German academics told ‘not to cut ties’ with Russian counterparts

03 Mar 2022 | News

Formal joint projects are suspended. But that doesn’t mean academics can’t keep talking to Russians, or even doing private research, says the head of the German rectors’ conference

Peter-Andre Alt, president of the German Rectors’ Conference

German academics are being encouraged to keep in contact with their Russian counterparts, and can continue private research with them, even as Germany shuts down joint projects in response to the invasion of Ukraine.

Peter-Andre Alt, president of the German Rectors’ Conference, urged German researchers “not to cut ties,” saying, “Many Russian scientists are opposed to the Putin regime.”

Last week, Germany was the first European country to sever scientific ties with Russia in response to the assault on Ukraine, with the country’s research ministry stating that “cooperation in science and research” would be “halted immediately”.

Denmark has made similar commitments, and several other countries including Sweden and the Netherlands are still mulling over their position.

But German research leaders are now hashing out what this means in practice. Following a meeting of science organisations today, Alt stressed that “personal relationships are very important,” and that German academics should continue talking, exchanging information and explaining the scientific sanctions with their Russian colleagues. 

What will be shut down are official joint research projects funded by organisations including the German Research Foundation (DFG), universities themselves, and Germany’s vast non-university research sector, which includes the Max Planck Society and Helmholtz Association. 

In a statement, the DFG said that no data, samples, equipment or research material is to be exchanged under current projects. No joint events are to be held, and funding for the Russian part of the projects will be suspended, although money will continue to flow to German partners.

The DFG said that over the past three years, it had funded more than 300 German-Russian projects with €110 million in financing.

New proposals for joint DFG projects will not be considered, and the evaluation of submitted proposals is being suspended.

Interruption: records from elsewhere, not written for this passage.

Simulation summary

Compound	Space group	Case	Functional	Remark	Result	experimental value
K<sub>2</sub>Ag<sub>2</sub>CuPdS<sub>4</sub>	Cm	-	optB88-vdW	doubtful: the cell's symmetry or starting geometry may have kept it from a lower structure	DOS within ~0.2 eV of E<sub>F</sub> 0.282 states/eV per atom	-
O	P4<sub>2</sub>/mnm	at 4.5 GPa	r2SCAN+D3(BJ)	-	magnetic moment 1.00 μB per atom	-
Mn<sub>4</sub>FePtCo<sub>4</sub>	P4mm	-	AM05	-	DOS within ~0.2 eV of E<sub>F</sub> 1.120 states/eV per atom; spin polarization around the Fermi energy 35.92 %; maximum spin magnetic moment on a single atom 2.864 μ_B	-
tausonite (SrTiO<sub>3</sub>)	-	-1.2% biaxial strain in the (111) plane	optB88-vdW	-	V/N 12.0 Å3/atom	unstrained SrTiO3 (Pm-3m): volume = 11.91 Å³/atom (diffraction)
CH<sub>3</sub>Cl	P2<sub>1</sub>/c	-	HSE06+D3(BJ)	-	effective mass of electrons 2.09 m₀	-
CoTiF6	Fm-3m	on the lattice of MnTiF6	MACE-MPA-0 (machine-learned potential)	-	incompressibility 56 GPa	-
In5AlNAs5	Cm	-	PET-OMat-S (machine-learned potential)	-	arithmetic mean of the Voigt and Reuss shear moduli 26.71 GPa; polycrystalline Young's modulus (Hill) 68.89 GPa; isotropic Poisson ratio (VRH) 0.290; theoretical Vickers hardness (H<sub>v</sub>, empirical model) 4.033 GPa; polycrystalline longitudinal sound velocity 4.124 km s⁻¹; polycrystalline transverse sound velocity 2.244 km s⁻¹	-
Sc<sub>3</sub>Al	Pm-3m	on the lattice of Sc3Sn	SevenNet-0 (machine-learned potential)	-	arithmetic mean of the Voigt and Reuss shear moduli 14.43 GPa; polycrystalline Young's modulus (Hill) 39.52 GPa; elastic constant C<sub>11</sub> 64.39 GPa; elastic constant C<sub>12</sub> 43.41 GPa; elastic constant C<sub>44</sub> 17.87 GPa; isotropic Poisson ratio (VRH) 0.369	-
C<sub>16</sub>H<sub>20</sub>S<sub>2</sub>	P-1	-	r2SCAN+D3(BJ)	without LO-TO splitting	top zone-centre optical mode 3206 cm^-1	-
BSb	P4<sub>2</sub>/mnm	+2.4% shear strain between [110] and [001]	TASK	-	effective mass of electrons 0.36 m₀	-
C<sub>6</sub>H<sub>6</sub>S<sub>6</sub>	P2<sub>1</sub>/c	-	PBEsol+D3	-	effective mass of electrons 1.49 m₀	-
anti-ThCr2Si2-type Dy<sub>2</sub>BiO<sub>2</sub>	-	-	HSE06 hybrid DFT	-	maximum spin magnetic moment on a single atom 4.924 μ_B	-
Ga<sub>7</sub>AlTeSe<sub>7</sub>	P3m1	at 1 GPa	GW (G₀W₀@r2SCAN)	-	calculated bandgap energy 1.65 eV	-
CB<sub>4</sub>Cl<sub>6</sub>O	R3m	at 1 GPa	HSE06+D3	-	calculated minimum direct energy gap 5.409 eV	-
CoAu<sub>2</sub>Sn<sub>2</sub>	P3m1	-	HSE06 hybrid DFT	without LO-TO splitting	top zone-centre optical mode 200 cm^-1	-
Na<sub>2</sub>Al<sub>2</sub>As<sub>3</sub>	P2<sub>1</sub>/c	+1.2% biaxial strain in the (010) plane	DFT (PBEsol)	without LO-TO splitting	top zone-centre optical mode 369 cm^-1	-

Yet private collaboration between academics on research that is not part of a broader funded project is still permissible, Alt stressed.

“Joint papers are possible, definitely,” he said. “We don’t want to practice censorship. Bridges are not to be burned.” Otherwise, he argued, the liberal values of western academia would be undermined.

German journals will still be able to publish work by Russian researchers.

Europe should not lose touch with the views of researchers in Russia, Alt believes. “It’s necessary to have an understanding of what Russian academics think about this.”

Supporting students

German universities are also getting ready to take in fleeing Ukrainian students on the scale of the influx seen in 2015-16 following the Syrian civil war. They are discussing giving refugee students and academics financial support and extending the visas of those already in Germany, said Alt. “We expect a relatively high number of refugees.”

As for Russian students in Germany, universities agreed they too need support, he said. “Many of them are critical of the Putin regime.”

Western financial sanctions, the meltdown of Russian banks and the rouble’s collapse, may mean many will be unable to support themselves in Germany, he said.

But bailing them out was likely to be politically difficult. “Can we support them with taxpayer money? It might be misunderstood,” Alt said. But there are no plans to expel Russian students, despite disinformation emanating from Russia that is the case.

A more “complex question” is the future of Russian PhD students and postdoctoral researchers in Germany as part of exchanges with Russian universities. “We have many joint programmes,” said Alt. One concern is Russian access to “critical data” in German universities.

However, said Alt said in his opinion Russian students should continue research they are doing in Germany. This is the “general consensus” among German research institutions, he said.

One longer term question for European academia is under what conditions it would start to dismantle its scientific sanctions against Russia. This is “not clear” at the moment, said Alt, and would be decided in tandem with the federal government.

“We want to be the first who work to bridge both parties. Freezing relationships does not mean destroying them,” he said. “We want to rebuild the bridges, so we won’t explode them.”